Around 4000 police officers lined the streets of London on Wednesday November 9 after it was expected that 10,000 demonstrators would protest against higher tuition fees at university and privatisation.

The police had previously warned the public that they may use plastic bullets in extreme circumstances after the violence that erupted in last year’s student protests.

The student protest was organized by the National Campaign against Fees and Cuts and was supported by the National Union of Students (NUS). However, students from Loughborough University did not take part in this year’s tuition fees protest.

Loughborough Student Union President Rebecca Bridger said of Loughborough’s absence, ‘I have had no interest from students to take part in the march. As an executive we have chosen to dedicate our resources and time upon developing our future with the University to ensure the best possible student experience instead of attending the march."

The protest was mainly aimed at the tuition fees which are set to increase to a maximum of £9000 a year at English Universities.

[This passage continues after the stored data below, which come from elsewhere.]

First-principles data

We ran PBEsol on VCr₂C₂ in Cmc2₁, #36 and found that its heat of formation is -0.3 eV per atom. When Mn4Al11 in P-1 is calculated with PBEsol, the heat of formation is -0.3 eV per atom. Measurements on it find a formation enthalpy of -318.1 kJ/mol. When Mn5Fe in Cmmm is calculated with r2SCAN, the heat of formation is 0.0 eV per atom. We ran r2SCAN+rVV10 on orthorhombic Sr₂Si in Pnma, #62 and found that its heat of formation is -0.5 eV per atom. Experiment gives it a formation enthalpy of -119.1 kJ/mol (powder, 298 K, Knudsen effusion mass spectrometry and weight loss). We ran r2SCAN on Li2Fe(CO3)2 in P21/c and found that its heat of formation is -1.7 eV per atom. When ferroelectric LiTaO3 in R3c is calculated with r2SCAN, the heat of formation is -3.0 eV per atom. Experimentally, it has a formation enthalpy of -1419.2 kJ/mol, or -2.9418 eV/atom (hexagonal, 298 K). When Li3Pd2H4 in C2/m is calculated with r2SCAN, the heat of formation is -0.4 eV per atom. When Sc3NiC4 in Immm is calculated with r2SCAN, the heat of formation is -0.5 eV per atom. We ran r2SCAN on RaGe in Cmcm, #63 and found that its heat of formation is -0.6 eV per atom. We ran r2SCAN on Co6Al5Si in Cmmm and found that its heat of formation is -0.5 eV per atom. We ran r2SCAN on Sr₂Ru₃O₈ in C2/m, #12 and found that its heat of formation is -1.8 eV per atom. We ran r2SCAN on Fe₃Co₂ in R3̄m, #166 and found that its heat of formation is -0.2 eV per atom. When TaMnAl in Imma is calculated with r2SCAN, the heat of formation is -0.3 eV per atom. When Gd₃CuO₆ in P1̄, #2 is calculated with r2SCAN, the heat of formation is -3.0 eV per atom. We ran HSEsol on SrZn2N2 in P-3m1 and found that its heat of formation is -0.4 eV per atom. When LaAsTe₃ in Pna2₁, #33 is calculated with r2SCAN, the heat of formation is -0.9 eV per atom. We ran HSE06 on CsKTe₃ in Cmc2₁, #36 and found that its heat of formation is -0.8 eV per atom. When Fe₄Ta₂O₉ in Cc, #9 is calculated with r2SCAN+U, the heat of formation is -2.3 eV per atom. We ran HSE06 on ErScO3 in Pnma and found that its heat of formation is -3.7 eV per atom. When FeWO₄ in P1̄, #2 is calculated with HSE06, the heat of formation is -2.0 eV per atom. Experimentally, FeWO4 (P2/c) has a formation enthalpy of -1155 kJ/mol (298 K). When Li2Sc(HPO4)(PO4) in P21 is calculated with r2SCAN, the heat of formation is -2.7 eV per atom. When theta-CuAl₂ is calculated with r2SCAN, the heat of formation is -0.2 eV per atom. As measured, CuAl2 (I4/mcm) has a formation enthalpy of -9.75 kcal/mol (298 K). We ran r2SCAN on cubic MgZrF₆ and found that its heat of formation is -4.0 eV per atom. When Ba₃CrO₅ in I4/mcm, #140 is calculated with r2SCAN+U, the heat of formation is -2.8 eV per atom. We ran r2SCAN on CaB₂C₆ in Amm2, #38 and found that its heat of formation is -0.2 eV per atom. When Zr5GaSn3 in P63/mcm is calculated with r2SCAN, the heat of formation is -0.7 eV per atom. When SrCeN₂ in R3̄m, #166 is calculated with r2SCAN, the heat of formation is -1.4 eV per atom. We ran r2SCAN on Li₂CdGeSe₄ in I4̄, #82 and found that its heat of formation is -0.9 eV per atom. When NaCuS₂ in P2₁/c, #14 is calculated with r2SCAN+rVV10, the heat of formation is -0.6 eV per atom. We ran r2SCAN on stannite Cu2CdSnS4 in I-42m and found that its heat of formation is -0.5 eV per atom.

At the MACE-MPA-0 (machine-learned potential) level, ordered BaNb0.5Ta0.5O3 (P4/mmm) shows an elastic stiffness constant C44 of 61.32 GPa, a νH of 0.299, an isotropic aggregate VP of 5.880 km/s, a speed of sound (shear waves, polycrystal) of 3.149 km/s and a ΘD (elastic) of 432.1 K.
According to PBE, BiMn (P6_3/mmc) ((11-20) biaxial strain, ε∥ = -2.25%, ε⊥ = 0) (remark: doubtful) has an energy relative to the unstrained structure of 8.566 meV atom⁻¹ and a half-trace of the in-plane stress tensor (compression negative) of -2.856 GPa.
At the rev-vdW-DF2 level, Sn2Si3C4Ge (P3m1) (-0.75% biaxial strain in the (0001) plane) shows a theoretical band gap of 0.00 eV.
According to rigid-ion Morse (force field), O4SiTi (I-4) has a wavenumber of the lowest-lying optical phonon at the Brillouin zone centre (negative if imaginary) of 79.97 cm-1.
At the PBEsol level, 2H-CSi shows a theoretical band gap of 2.12 eV. Measurements on CSi (P63mc) find a band gap of 3.3 eV (2H).
According to MACE-MPA-0 (machine-learned potential), HgO3Zn2 (C2) has a wavenumber of the lowest-lying optical phonon at the Brillouin zone centre (negative if imaginary) of 46.88 cm-1.
According to LAK, MoSe2Te2Ti (P-6m2) has a theoretical band gap of 0.00 eV.
According to LDA, ScIn2GaO6 (R3) (remark: doubtful) has a direction-averaged hole mass mh (harmonic mean) of 1.998 m_e.
At the PBE+D3(BJ) level, ordered WS0.25Se1.75 (Pm) (ε_biax = +0.5% in the (001) plane) shows a d_max from W to its first coordination shell of 2.547 Å and a lattice strain perpendicular to the (001) planes of -0.193 %.
At the vdW-DF-cx level, 2H-S2Ta shows a DOS near EF (about ±0.2 eV) of 0.745 states/eV per atom.
At the r2SCAN level, Pd (Fm-3m) shows an atomic volume of 15.0 Å³/atom. In the lab, Pd (Fm-3m) shows a volume of 14.75 Å³/atom (diffraction).
According to LDA, w-BN (P63mc) has an atomic volume of 5.8 Å³/atom. Measurements on BN (F-43m) find a volume of 5.91 Å³/atom (diffraction).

Universities in Wales will be increasing their fees to this amount in 2012 but only for students from outside Wales while Scottish students will continue to pay no fees but a maximum of £9000 will be charged to students from other parts of the UK.

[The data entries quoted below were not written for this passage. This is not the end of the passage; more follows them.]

First-principles data

| Compound | Symmetry | Method | Remark | net magnetic moment μ [Bohr magnetons per atom] |
|---|---|---|---|---|
| La1 Na3 O12 Os2 Si2 | Pn3̄, No. 201 | HSE06 hybrid DFT | - | 0.00 |
| S1 Se1 Zr1 | P2/m, No. 10 | r²SCAN+rVV10 | - | 0.00 |
| Mo(NH₃)₄O(OH)·2H₂O | Cm, No. 8 | r²SCAN+rVV10 | - | 0.00 |
| Ge1 Ni1 O5 Pt1 | P3̄, No. 147 | r²SCAN+U | the magnetic order is undecided | 0.08 |
| Ba2LuO5 | P2 | r2SCAN meta-GGA | the magnetic order is undecided | 0.06 |
| Co1 Mo1 Ni1 S4 | R3m, No. 160 | r²SCAN+rVV10 | - | 0.00 |
| O8 Rh3 W1 | P2, No. 3 | DFT (PBEsol) | - | 0.00 |
| Ag1 C1 Sc1 | Ama2, No. 40 | r2SCAN meta-GGA | - | 0.00 |
| Cu4 V3 | I4/mmm, No. 139 | r2SCAN meta-GGA | - | 0.00 |
| Cu1 Ga1 Pt2 | P4/mmm, No. 123 | r2SCAN meta-GGA | - | 0.00 |
| O6 U2 Zn1 | P321, No. 150 | r2SCAN meta-GGA | - | 0.00 |
| zinc-blende cobalt(II) oxide | F4̄3m, No. 216 | r²SCAN+U | - | 0.00 |
| nevskite (bismuth monoselenide) | P3̄m1, No. 164 | r²SCAN+D4 | - | 0.00 |
| C3 Cr5 | R3̄m, No. 166 | r2SCAN meta-GGA | - | 0.00 |
| O6 S2 Sr4 | P1̄, No. 2 | r2SCAN meta-GGA | - | 0.00 |
| N5 Ti1 Zr3 | Cmc2₁, No. 36 | r2SCAN meta-GGA | - | 0.00 |
| Zn2ZrGeN4 | P-3m1 | r2SCAN meta-GGA | - | 0.00 |
| C1 Zr9 | C2/m, No. 12 | r2SCAN meta-GGA | - | 0.00 |
| Zr2W3N6 | P63/mcm | r²SCAN+rVV10 | - | 0.00 |
| Al1 As4 Mn3 Mo1 | P2₁/m, No. 11 | r²SCAN+rVV10 | the magnetic order is undecided | 1.06 |
| Ge5 Ho2 Rh3 | Ibam, No. 72 | r2SCAN meta-GGA | 4f moments left out | 0.00 |
| Cu2 Mn4 N1 Rh2 | I4/mmm, No. 139 | r2SCAN meta-GGA | - | 0.11 |
| Li2 Mn1 O6 Si1 | P2₁/m, No. 11 | HSE06 hybrid DFT | - | 0.00 |
| As3 Ga1 Ni3 | Pm, No. 6 | r²SCAN+rVV10 | - | 0.00 |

The protest occurred after 27 universities and colleges asked to reduce their average net fees. Although it is not yet certain who they are, it is more than likely to be the universities charging average fees just above £7500.

This is due to the government saying only institutions charging average fees of less than £7500 could bid to regain some of the student places they will lose which could prove to be financially profitable to them. This comes after the government cut 20,000 places from every university’s core student number allocations.

University Minister David Willits said of the rise in tuition fees: ‘Most students will not pay upfront, there will be more financial support for those from poorer families and everyone will make lower loan repayments than they do now once they are in well paid jobs.’